Either your units are wrong or you put the decimal point in the wrong place. .005mm is about 1/20th of a hair's breadth
1. What's the maximum tension for a Kinlin XR-300 rim? I'm using Aerolites and a Park tensiometer, so if anyone has a number specific to those spokes and that tensio, I'd be very grateful.
2. Can DT Pro Lock hex head nipples be reused? DT states that each nipple can be adjusted up to five times before the threadlock compound breaks down. I need to replace my rear rim, and don't know if I can reuse the nipples or if I should use brass with threadlock instead.
3. When using threadlock, how important is it to have the nipples and spoke threads perfectly clean? If it's important, how do you prep them?
Thanks guys. This is a really helpful thread.
This one is at least 90 years old as it was made by my Great grandfather in his apprenticeship and used for the last 60 years by my Grandad before he died ! Now that's a quality tool.
I use it for holding DT revs and loosening corroded or rounded nipples.
Of course I use a modern Sapim tool for bladed spokes but this little thing is really an invaluable tool.
@keevhon, I only normally use a prolock or a liquid thread lock on the NDS rear and even then only in exceptional circumstances, you'd be better off using Linseed oil if you can as it lubes the thread nicely and also sets into a waxy thread lock.
Some rim/hub combinations can be problematic on the NDS rear if you build them for a very heavy rider, especially if you have a very light, flexy rim as the spokes can come loose, that's the only situation I'd use threadlock for.
You can re-use prolocks but they don't work as well second time, this can be a good thing though as sometimes prolocks can be very tight.
The tensions you want on that build will be dependant on your rider weight but they are pretty robust so I would have thought you can go pretty high if you need too.
I know bikemessenger builds the kinlin rims really high without problems.
130 ish kgf max on the DS rear I would think, I'd go with about 100-110 kgf DSR for me at 80kg.
Hope this helps, maybe Troy or one of the guys that uses the Kinlins more than me can clarify the max tension for you?
cryoplasm wrote:What is a recommended wheel jig? One that preferably is good value.
Wheel jig alone is meaningless without a dish tool.

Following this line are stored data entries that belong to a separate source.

First-principles data

LaNiAuAl2 in #129
functional: r2SCAN meta-GGA
5d orbital population per Au atom (occupied states): 9.5
occupied Au 5d band centre relative to EF: -5.50 eV
3p orbital population per Al atom (occupied states): 2.3
occupied Al 3p band centre relative to EF: -2.86 eV

UI3Cl in #12
functional: r2SCAN+rVV10
6d orbital population per U atom (occupied states): 2.3
5f orbital population per U atom (occupied states): 2.9
band center ε_5f − E_VBM of occupied U states: -0.64 eV
5p orbital population per I atom (occupied states): 5.1
band center ε_5p − E_VBM of occupied I states: -1.93 eV
3p orbital population per Cl atom (occupied states): 5.2

MnCu8Ga2 in #12
functional: r2SCAN meta-GGA
3d orbital population per Mn atom (occupied states): 5.6
occupied Mn 3d band centre relative to EF: -3.37 eV
3d orbital population per Cu atom (occupied states): 9.7
occupied Cu 3d band centre relative to EF: -3.40 eV
4s orbital population per Ga atom (occupied states): 1.3
occupied Ga 4s band centre relative to EF: -7.15 eV

La2MnCo2 in #71
functional: r2SCAN meta-GGA
5d orbital population per La atom (occupied states): 2.5
occupied La 5d band centre relative to EF: -1.89 eV
4f orbital population per La atom (occupied states): 0.2
occupied La 4f band centre relative to EF: -1.25 eV
3d orbital population per Mn atom (occupied states): 5.6
occupied Mn 3d band centre relative to EF: -2.58 eV

Sc3AsS in #62
functional: r2SCAN meta-GGA
3d orbital population per Sc atom (occupied states): 2.0
occupied Sc 3d band centre relative to EF: -2.15 eV
4s orbital population per As atom (occupied states): 1.5
occupied As 4s band centre relative to EF: -11.69 eV
4p orbital population per As atom (occupied states): 4.1
occupied As 4p band centre relative to EF: -3.61 eV

TlZnPO4 in #4
functional: r2SCAN meta-GGA
3p orbital population per P atom (occupied states): 1.1
band center ε_3p − E_VBM of occupied P states: -5.23 eV
2p orbital population per O atom (occupied states): 5.1
band center ε_2p − E_VBM of occupied O states: -2.97 eV

Rb3AsS3 in #198
functional: r2SCAN+rVV10
4p orbital population per Rb atom (occupied states): 6.0
band center ε_4p − E_VBM of occupied Rb states: -10.38 eV
4s orbital population per As atom (occupied states): 1.7
band center ε_4s − E_VBM of occupied As states: -10.24 eV
4p orbital population per As atom (occupied states): 2.9
3p orbital population per S atom (occupied states): 5.0

HfTiAs in #139
functional: r2SCAN meta-GGA
5d orbital population per Hf atom (occupied states): 3.2
occupied Hf 5d band centre relative to EF: -2.65 eV
3d orbital population per Ti atom (occupied states): 3.1
occupied Ti 3d band centre relative to EF: -1.51 eV
4s orbital population per As atom (occupied states): 1.4
occupied As 4s band centre relative to EF: -12.41 eV

La2RuRh4B4 in #69
functional: r2SCAN meta-GGA
5d orbital population per La atom (occupied states): 2.0
occupied La 5d band centre relative to EF: -3.04 eV
4f orbital population per La atom (occupied states): 0.2
occupied La 4f band centre relative to EF: -2.19 eV
4d orbital population per Ru atom (occupied states): 7.2
occupied Ru 4d band centre relative to EF: -2.61 eV

La5Sc4In4 in #87
functional: r2SCAN meta-GGA
5s orbital population per In atom (occupied states): 1.2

I use the same Minoura kit which Legs11 showed up thread, it's cheap and doesn't take up much room when you're not using it and I've built adequate wheels on it - i.e., they're round enough and stay that way.
Found this, I know these guys are good.
http://www.merlincycles.co.uk/?fn=produ ... egoryId=15
I have been doing this on a number of wheel builds recently and it works really well. I dip the thread of the spoke in linseed oil bofore lacing, remove any excess by touching the thread to a bit of newspaper. The oil lubricates the nipple whilst you are building the wheel helping to reduce spoke wind up. Once the wheel has been left untouched for a couple of days the linseed oil has solidified and acts as a very mild threadlock. If you do adjust the wheel at a later date the linseed oil tends to crack and fall away from the nipple / thread. I have never had any problems with nipples seixing if I use this technique.
Not sure how compatible linseed oil is with carbon resins. So you might not want to use this method on internal nipples with carbon rims. Perhaps someone knows if linseed oil on carbon would be a problem.
Oh and don't leave rags soaked in linseed oil lying around, they can spontaniously combust under certain conditions.
Dura Ace, Campagnolo Record and SRAM Cufflinks
keevohn wrote:What's the maximum tension for a Kinlin XR-300 rim?
I've not heard of one cracking yet, so I don't know if the maximum has been determined. 120kg is a good value to use... but I doubt you will have any problems if you exceed that.